:: Task ::
From the records below, find each line with the string "PBEsol" and copy it.

:: Information ::

Relaxed structures: Ta2Pd9Te

In Ta2Pd9Te, one Ta atom in 4 was replaced by V or Nb. All runs used one cell of 24 atoms, in which the atoms and the lattice relaxed.

Ta2Pd9Te (P4/mmm), relaxed in r2SCAN:
{"group": "P4/mmm", "cell": {"a": 3.956, "c": 12.217}, "sites": [["Pd", "1c", 0.5, 0.5, 0], ["Pd", "2e", 0, 0.5, 0.5], ["Pd", "2h", 0.5, 0.5, 0.3443], ["Pd", "4i", 0, 0.5, 0.1873], ["Ta", "2g", 0, 0, 0.3325], ["Te", "1a", 0, 0, 0]]}

Ta2Pd9Te (P4/mmm), relaxed in PBEsol:
{"group": "P4/mmm", "cell": {"a": 3.934, "c": 12.062}, "sites": [["Pd", "1c", 0.5, 0.5, 0], ["Pd", "2e", 0, 0.5, 0.5], ["Pd", "2h", 0.5, 0.5, 0.3428], ["Pd", "4i", 0, 0.5, 0.1849], ["Ta", "2g", 0, 0, 0.332], ["Te", "1a", 0, 0, 0]]}

Ta2Pd9Te (P4/mmm), relaxed in r2SCAN+D3(BJ):
{"group": "P4/mmm", "cell": {"a": 3.937, "c": 12.112}, "sites": [["Pd", "1c", 0.5, 0.5, 0], ["Pd", "2e", 0, 0.5, 0.5], ["Pd", "2h", 0.5, 0.5, 0.3435], ["Pd", "4i", 0, 0.5, 0.1857], ["Ta", "2g", 0, 0, 0.3322], ["Te", "1a", 0, 0, 0]]}

Ta2Pd9Te (P4/mmm), relaxed in HSE06:
{"group": "P4/mmm", "cell": {"a": 3.947, "c": 12.183}, "sites": [["Pd", "1c", 0.5, 0.5, 0], ["Pd", "2e", 0, 0.5, 0.5], ["Pd", "2h", 0.5, 0.5, 0.3445], ["Pd", "4i", 0, 0.5, 0.1865], ["Ta", "2g", 0, 0, 0.3312], ["Te", "1a", 0, 0, 0]]}

V substituting for Ta in Ta2Pd9Te (P4/mmm), 1 in 4, spin-polarized, relaxed in r2SCAN:
{"group": "I4mm", "cell": {"a": 5.593, "c": 24.225}, "sites": [["Pd", "4b", 0, 0.5, 0.1715], ["Pd", "4b", 0, 0.5, 0.3289], ["Pd", "4b", 0, 0.5, 0.4995], ["Pd", "8c", 0.2495, 0.2495, 0.7507], ["Pd", "8c", 0.2496, 0.2496, 0.9071], ["Pd", "8c", 0.2498, 0.2498, 0.593], ["Ta", "2a", 0, 0, 0.3328], ["Ta", "2a", 0, 0, 0.6659], ["Ta", "2a", 0, 0, 0.8312], ["Te", "2a", 0, 0, 0.0008], ["Te", "2a", 0, 0, 0.5016], ["V", "2a", 0, 0, 0.165]]}

V substituting for Ta in Ta2Pd9Te (P4/mmm), 1 in 4, spin-polarized, relaxed in PBEsol:
{"group": "I4mm", "cell": {"a": 5.551, "c": 23.976}, "sites": [["Pd", "4b", 0, 0.5, 0.1709], ["Pd", "4b", 0, 0.5, 0.3292], ["Pd", "4b", 0, 0.5, 0.4991], ["Pd", "8c", 0.2492, 0.2492, 0.0924], ["Pd", "8c", 0.2497, 0.2497, 0.9081], ["Pd", "8c", 0.2498, 0.2498, 0.2502], ["Ta", "2a", 0, 0, 0.3331], ["Ta", "2a", 0, 0, 0.666], ["Ta", "2a", 0, 0, 0.8316], ["Te", "2a", 0, 0, 0.0006], ["Te", "2a", 0, 0, 0.5028], ["V", "2a", 0, 0, 0.1649]]}

V substituting for Ta in Ta2Pd9Te (P4/mmm), 1 in 4, spin-polarized, relaxed in r2SCAN+D3(BJ):
{"group": "I4mm", "cell": {"a": 5.563, "c": 24.029}, "sites": [["Pd", "4b", 0, 0.5, 0.1712], ["Pd", "4b", 0, 0.5, 0.3291], ["Pd", "4b", 0, 0.5, 0.4996], ["Pd", "8c", 0.2496, 0.2496, 0.9078], ["Pd", "8c", 0.2498, 0.2498, 0.7506], ["Pd", "8c", 0.25, 0.25, 0.0923], ["Ta", "2a", 0, 0, 0.3329], ["Ta", "2a", 0, 0, 0.6659], ["Ta", "2a", 0, 0, 0.8313], ["Te", "2a", 0, 0, 0.0008], ["Te", "2a", 0, 0, 0.5016], ["V", "2a", 0, 0, 0.1649]]}

V substituting for Ta in Ta2Pd9Te (P4/mmm), 1 in 4, spin-polarized, relaxed in HSE06:
{"group": "I4mm", "cell": {"a": 5.59, "c": 24.113}, "sites": [["Pd", "4b", 0, 0.5, 0.1716], ["Pd", "4b", 0, 0.5, 0.3292], ["Pd", "4b", 0, 0.5, 0.4997], ["Pd", "8c", 0.2489, 0.2489, 0.7512], ["Pd", "8c", 0.2492, 0.2492, 0.5921], ["Pd", "8c", 0.2497, 0.2497, 0.9076], ["Ta", "2a", 0, 0, 0.3329], ["Ta", "2a", 0, 0, 0.6645], ["Ta", "2a", 0, 0, 0.8317], ["Te", "2a", 0, 0, 0.0008], ["Te", "2a", 0, 0, 0.5007], ["V", "2a", 0, 0, 0.1651]]}

Nb substituting for Ta in Ta2Pd9Te (P4/mmm), 1 in 4, relaxed in r2SCAN:
{"group": "I4mm", "cell": {"a": 5.597, "c": 24.428}, "sites": [["Nb", "2a", 0, 0, 0.166], ["Pd", "4b", 0, 0.5, 0.1722], ["Pd", "4b", 0, 0.5, 0.3281], ["Pd", "4b", 0, 0.5, 0.4994], ["Pd", "8c", 0.2494, 0.2494, 0.7503], ["Pd", "8c", 0.2495, 0.2495, 0.5934], ["Pd", "8c", 0.25, 0.25, 0.4064], ["Ta", "2a", 0, 0, 0.3335], ["Ta", "2a", 0, 0, 0.6663], ["Ta", "2a", 0, 0, 0.8337], ["Te", "2a", 0, 0, 0], ["Te", "2a", 0, 0, 0.5008]]}

Nb substituting for Ta in Ta2Pd9Te (P4/mmm), 1 in 4, relaxed in PBEsol:
{"group": "I4mm", "cell": {"a": 5.564, "c": 24.117}, "sites": [["Nb", "2a", 0, 0, 0.1657], ["Pd", "4b", 0, 0.5, 0.1714], ["Pd", "4b", 0, 0.5, 0.3288], ["Pd", "4b", 0, 0.5, 0.4995], ["Pd", "8c", 0.2496, 0.2496, 0.7502], ["Pd", "8c", 0.2497, 0.2497, 0.5922], ["Pd", "8c", 0.25, 0.25, 0.4076], ["Ta", "2a", 0, 0, 0.3337], ["Ta", "2a", 0, 0, 0.666], ["Ta", "2a", 0, 0, 0.8339], ["Te", "2a", 0, 0, 0], ["Te", "2a", 0, 0, 0.5007]]}

Nb substituting for Ta in Ta2Pd9Te (P4/mmm), 1 in 4, relaxed in r2SCAN+D3(BJ):
{"group": "I4mm", "cell": {"a": 5.569, "c": 24.214}, "sites": [["Nb", "2a", 0, 0, 0.1659], ["Pd", "4b", 0, 0.5, 0.1718], ["Pd", "4b", 0, 0.5, 0.3285], ["Pd", "4b", 0, 0.5, 0.4994], ["Pd", "8c", 0.2494, 0.2494, 0.7503], ["Pd", "8c", 0.2496, 0.2496, 0.5926], ["Pd", "8c", 0.25, 0.25, 0.4072], ["Ta", "2a", 0, 0, 0.3336], ["Ta", "2a", 0, 0, 0.6661], ["Ta", "2a", 0, 0, 0.8339], ["Te", "2a", 0, 0, 0], ["Te", "2a", 0, 0, 0.5007]]}

Nb substituting for Ta in Ta2Pd9Te (P4/mmm), 1 in 4, relaxed in HSE06:
{"group": "I4mm", "cell": {"a": 5.582, "c": 24.35}, "sites": [["Nb", "2a", 0, 0, 0.1652], ["Pd", "4b", 0, 0.5, 0.1723], ["Pd", "4b", 0, 0.5, 0.3279], ["Pd", "4b", 0, 0.5, 0.4994], ["Pd", "8c", 0.2495, 0.2495, 0.7502], ["Pd", "8c", 0.2497, 0.2497, 0.5931], ["Pd", "8c", 0.25, 0.25, 0.4068], ["Ta", "2a", 0, 0, 0.3342], ["Ta", "2a", 0, 0, 0.6658], ["Ta", "2a", 0, 0, 0.8343], ["Te", "2a", 0, 0, 0], ["Te", "2a", 0, 0, 0.5009]]}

:: Solved problem ::
Ta2Pd9Te (P4/mmm), relaxed in PBEsol:
V substituting for Ta in Ta2Pd9Te (P4/mmm), 1 in 4, spin-polarized, relaxed in PBEsol:
Nb substituting for Ta in Ta2Pd9Te (P4/mmm), 1 in 4, relaxed in PBEsol:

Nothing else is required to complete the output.